A blouse here, some shoes there. For 12 years she shopped till she dropped … $100,000.

"When you were really piling up the debt shopping, what did that feel like to you?" Schlesinger asked.

"It was like this burst of energy and euphoria, a high like you can't imagine," Hunt said.

The euphoria didn't last long. But it felt like her trouble was endless.

"It steals your joy, it causes stress like you can't believe," she said.

It got to the point where she had to pay up. Bills had piled up and she knew who to blame.

"It's not my husband's terrible job, it's not that we don't have enough money, it's not that we have bad luck, that we can't win the lottery," she said. "It's me!"

She got a full-time job plus several part-time ones.

"I ironed men's shirts in my home for a while, cleaning," she said. "Anything that I could do to raise money."

The debt that took 12 years to pile up … took 13 to pay off.

When she finally got her bill down to $12,000, she launched a newsletter about how to stay out of debt, Cheapskate Monthly.

Ironically, she now makes a living preaching what she practices.

Hunt teaches three easy ways to stay out of debt, including two you'd expect. First, live on 80 percent of your income and put 10 percent away in the bank.

The third one is a little surprising: she says donate 10 percent of your income to charity.

"It just kind of quiets that greed and says, 'you know what?

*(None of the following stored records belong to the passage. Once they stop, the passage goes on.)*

Co4Ge3Sb6Te3(10-11) surface (space group #148), spin-restricted by r²SCAN -> ionization energy 4.72 eV
RhIrSe3(01-12) surface (space group #148) by r2SCAN+rVV10 -> ionization energy 5.12 eV
TiReO4 (space group P2/c), (110) surface by r2SCAN+rVV10 -> ionization energy 5.52 eV
CaLaAgSe2S(011) surface (space group #63) by r²SCAN -> ionization energy 5.30 eV
HgGa2O4(001) surface (space group #62) by r²SCAN -> ionization energy 6.27 eV
MgBeSiO4 (space group Pnma), (121) surface by r²SCAN -> ionization energy 6.68 eV
CTe2(100) surface (space group #64) by r2SCAN+rVV10 -> ionization energy 5.25 eV
CuReO4 (space group I-4), (100) surface by r2SCAN+U -> ionization energy 6.61 eV
KNaPbCd3O6(11-24) surface (space group #151) by r²SCAN -> ionization energy 4.82 eV
Co4Al2O9 (space group P-3c1), (01-12) surface, no spin by r²SCAN -> ionization energy 5.65 eV
Pb4Sn2TaAsO13 (space group Pmn21), (010) surface by r²SCAN -> ionization energy 6.08 eV
ilmenite-type ZnSnO3(0001) surface by r2SCAN+rVV10 -> ionization energy 7.07 eV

tetragonal CrAu5As (space group P4/mmm, No. 123) by PBEsol+DMFT (remark: not the ground state) -> largest long-lived d-shell local moment in the paramagnetic state 4.464 μB, highest instantaneous on-site magnetic moment of the d electrons 4.527 μB
trigonal SnHfMoS6 (space group P3m1, No. 156), at 2 GPa by PBEsol+DMFT -> largest long-lived d-shell local moment in the paramagnetic state 0.374 μB, highest instantaneous on-site magnetic moment of the d electrons 1.889 μB, mass enhancement m*/m 1.345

DFT results

Q: What does ωB97M-V/C-PCM//B3LYP-D4 give for the aqueous cleavage of the Si-N bond of Si(NH2)3-NHSiH3 (a cluster model of silicon nitride) by H2O2 (keeping its O-O bond) (3 extra explicit H2O, [etchant] = 1 M, associative pathway) (remark: this method missed its lab check; the change with temperature is unreliable; ωB97M-V's Si-N barriers are far below those from measured etch rates)?
A: The log10 of the per-bond transition state theory rate in s⁻¹ at 80 °C in 1 M etchant is 2.1.

Task: estimate the HSE06 hybrid DFT result for interstitial H in the SiO2/Si(110) interface region (amorphous SiO2 layer, 5.2 Å away from interface 2, bonded to 1 oxygen when the charge is +1 and to 1 silicon when it is -1) (remark: one site in one model; one charge is only metastable; this method missed its lab check; includes rebonding).
Answer: ΔQ (+1/-1) 7.9 amu^½ Å

Q: What does scalar-relativistic r2SCAN give for the Sb–Ir pair (neutral atoms, isolated) (energetically lowest electronic state obtained)?
A: The gap from the lowest to the next electron configuration found with the atoms 0.45 Å apart is 0.27 eV, the gap from the lowest to the next electron configuration found with the atoms 0.5 Å apart is 0.28 eV, the gap from the lowest to the next electron configuration found with the atoms 0.6 Å apart is 0.77 eV, the gap from the lowest to the next electron configuration found with the atoms 0.7 Å apart is 0.93 eV, the gap from the lowest to the next electron configuration found with the atoms 0.8 Å apart is 0.99 eV and the gap from the lowest to the next electron configuration found with the atoms 1 Å apart is 0.95 eV.

Q: What does transition-state theory on RPBE with PBEsol's prefactor give for a single Mo adatom on Ru(0001) with In in a quarter of its top layer (remark: not checked against measurements; the added element's arrangement is assumed; the prefactor is assumed, and may be tenfold off)?
A: The rate constant kex(25 °C) per path for exchange with a surface atom is 5.6e-23 s⁻¹, the rate constant kex(100 °C) per path for exchange with a surface atom is 5.5e-16 s⁻¹, the rate constant kex(250 °C) per path for exchange with a surface atom is 5.2e-08 s⁻¹ and the rate constant kex(400 °C) per path for exchange with a surface atom is 0.0014 s⁻¹.

Q: What does rev-vdW-DF2 on r2SCAN+rVV10 geometries give for one Kr atom in amorphous HfO2 (at one cell's lowest site, centred 0.72 Å from the nearest atom of the undisturbed glass, closest contact Kr to O 2.62 Å) (remark: not checked against measurements; a learned potential made the glass; bonds of the glass change)?
A: The energy of solution from the gas phase (negative if energetically favourable) is 2.23 eV.

Task: estimate the r2SCAN+rVV10//rev-vdW-DF2 result for the reaction MoOCl4(g) + 5 SiH3N(CH3)2(g) → MoSi2(s) + 5 CH3NCH2(g) + 2 SiCl2(g) + SiO(g) + 10 H2(g) (remark: this method missed its lab check, putting depositions too far uphill).
Answer: electronic energy change of the reaction, ΔE 8.95 eV, Gibbs free energy of reaction at 200 °C and 1 bar partial pressure of each gas 0.31 eV, Gibbs free energy of reaction at 300 °C and 1 bar partial pressure of each gas -1.21 eV and Gibbs free energy of reaction at 400 °C and 1 bar partial pressure of each gas -2.75 eV

Q: What does a collision-limit estimate on ωB97M-V//PBE0-D3(BJ) give for the gas-phase reaction IrCp(CO)(NMe3) → IrCp(CO) + NMe3 (remark: not checked against measurements; a ground state's spin is unsure)?
A: The maximum possible log10 k∞ at 200 °C, k∞ in s⁻¹ is 1.7, the maximum possible log10 k∞ at 300 °C, k∞ in s⁻¹ is 4.8 and the maximum possible log10 k∞ at 400 °C, k∞ in s⁻¹ is 7.0.

Q: What does PBEsol ΔSCF on r2SCAN+rVV10 geometries give for a surface Zn atom (bonded to 2 O, and to Ru of the adsorbate; 0.9 Å below the adsorbate-free surface's top heavy atom) beside intact adsorbed Ru(EtCp)2 on bare a-InGaZnO4 (adsorption density 0.86 nm⁻²) (remark: its lab check passed, but had no case like this; one small patch, and a learned potential made the glass; its calibration, in a metal, may not carry over; a bond of the surface opens)?
A: The BE(Zn 2p3/2) relative to E_vac of the surface prior to adsorption (single-line experimental calibration) is 1027.46 eV.

Q: What does LAK on r2SCAN geometries give for Si (Fd-3m) substitutionally doped with 1.5×10²¹ cm⁻³ As (3.12 at.%) (periodically doped with neutral impurities, r2SCAN cell parameters from before doping, excluding SOC) (remark: not checked against measurements)?
A: The number of conduction-band electrons per donor is 1.

Q: What does ωB97M-V//ωB97X-D3(BJ) give for the gas-phase dissociation In(CH2SiMe3)Cl2⁻ → In(CH2SiMe3)Cl + Cl⁻ (remark: not checked against measurements)?
A: The energy of dissociation at 0 K is 2.09 eV.

Task: estimate the r2SCAN-D4//PBE0-D3(BJ) result for the gas-phase reaction BH2(NHMe) → BH2 + NHMe (remark: not checked against measurements).
Answer: bond dissociation enthalpy at 298 K 545.3 kJ/mol

Q: What does r2SCAN+rVV10//rev-vdW-DF2 give for TiCl4 (No. 14) (remark: not checked against measurements; has imaginary modes)?
A: The ΔHf(298 K) from Ti(s) and Cl2(g, 1 bar), harmonic approximation is -1.870 eV/atom.

Q: What does RPBE ΔSCF on r2SCAN+rVV10 geometries give for a surface Cu atom (bonded to H and 9 Cu, and to Si of the adsorbate; 0.1 Å above the adsorbate-free surface's top heavy atom; one of 2 alike) beside intact adsorbed SiH3Me on clean Cu(111) surface (adsorption density 1.14 nm⁻²) (remark: its lab check passed, but had no case like this)?
A: The Cu 2p3/2 XPS peak position on a Fermi-referenced binding-energy scale calibrated with one measured line is 933.35 eV and the ΔEB(Cu 2p3/2) relative to the substrate line is 0.54 eV.

Q: What does r2SCAN+rVV10 give for N2H4 adsorbed on dried amorphous SiO2, with strained, exposed Si and 1.4 free OH per nm² (coverage 0.69 per nm², intact) (remark: one small patch, and a learned potential made the glass; the surface is metastable, as it has a lower form)?
A: The shortest bond length between an N atom of the adsorbate and an Si atom of the surface is 1.90 angstrom, the largest adsorption-induced change in N-N bond length is 0.030 angstrom and the maximum change in N–H bond length upon adsorption is 0.010 angstrom.

Task: estimate the HSE06 hybrid DFT result for polar orthorhombic (Pca21) HfO2 with Y on 3.12% of the cation sites, Sc on 3.12% of the cation sites and compensating vacancies on 1.56% of the O sites (stress-free, one quasi-random Hf30YScO63 cell, single domain, axis 1 the long one and 3 along the polarization as counted from fluorite) (remark: not checked against measurements).
Answer: stiffness matrix element C11 365 GPa, stiffness matrix element C22 406 GPa, stiffness matrix element C33 407 GPa, stiffness matrix element C23 132 GPa, stiffness matrix element C13 107 GPa and stiffness matrix element C12 141 GPa

Q: What does CCSD(T)//ωB97X-D3(BJ) give for the gas-phase reaction e + Ga(GeH3)Cl2 → Ga(GeH3)Cl⁺ + Cl + 2e with rearrangement of the fragment ion (remark: not checked against measurements)?
A: The thermochemical reaction threshold ΔE(0 K) is 10.58 eV.

Q: What does r2SCAN+rVV10 give for one Sn atom on free-standing pristine monolayer 1T-TiS2 (at the transition state for passing through)?
A: The deformation energy of the sheet is 4.55 eV.

Task: estimate the HSE06 hybrid DFT result for an O vacancy with added N near the interface of amorphous Al2O3 on amorphous SiO2 (0.6 Å into the amorphous Al2O3 from interface 1) (remark: one site in one model).
Answer: total spin moment in charge state +2 1 μB, shortest bond length of the N atom, to O, charge state +2 1.318 angstrom, IAO atomic charge of N for the defect in charge state +2 -0.35 e and max. Hirshfeld spin per atom (N, q = +2) 0.53 μB

Task: estimate the ωB97X-D3(BJ) result for the product complex of the gas-phase oxygen transfer MoO2I2 + CO → MoOI2 + CO2 (singlet) (remark: spin-contaminated).
Answer: relative entropy at 298 K and 1 bar (vs. separated reactants) -115.1 J/(mol K), additional inter-reactant O–O bond distance 2.32 angstrom, Mayer bond order of the additional O–O bond between the two reactants 0.21, q_Hirshfeld (first reactant fragment) -0.28 e and magnitude of the net spin population on the first reactant's atoms 0.00

Task: estimate the r2SCAN+rVV10 result for the removal of one surface atom as NiCl2(g) on initially bare Ni(111), after adsorbing 6.4 Cl per nm² (0.62 nm² cell) (remark: not checked against measurements; an upper bound).
Answer: E_rem, lowest value among the sites found, any ligands sourced from the surface 5.50 eV

Q: What does ωB97M-V//ωB97X-D3(BJ) give for the gas-phase dissociative electron attachment e⁻ + BMe2(OMe) → BMe2 + OCH3⁻ (remark: not checked against measurements)?
A: The thermochemical reaction threshold ΔE(0 K) is 4.39 eV.

Q: What does ωB97M-V//ωB97X-D3(BJ) give for the gas-phase dissociative ionization e⁻ + SnCl3(NHMe) → SnCl2(NHMe) + Cl⁺ + 2 e⁻ (remark: not checked against measurements)?
A: The thermochemical reaction threshold ΔE(0 K) is 16.54 eV.

Q: What does r2SCAN+rVV10 give for HCl adsorbed on Si(100)-(2×1), with one F on each dimer atom (coverage 0.85 per nm², intact)?
A: The shortest H-bond distance r(H···F), adsorbate Cl-H donor is 1.95 angstrom and the maximum change in Cl–H bond length upon adsorption is 0.008 angstrom.

Q: What does rev-vdW-DF2 give for *CH3CH2CH2 → *CH3CH2CH + *H on the N/Ti-terminated TiN(100) facet (remark: this method missed its lab check)?
A: The reaction barrier measured from the adsorbed reactant is 1.85 eV.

I've got enough,'" she said.

Hunt now has just one credit card and pays it off every month.

And she's learned self control and didn't even mind being interviewed in a mall.

Are you feeling uncomfortable right now?

"No," she said. "Because as you can see, I have no purse."

She's making sure owing $100,000 dollars will be a once-in-a-lifetime experience.

  • Richard Schlesinger

    Correspondent, "48 Hours," "CBS Evening News"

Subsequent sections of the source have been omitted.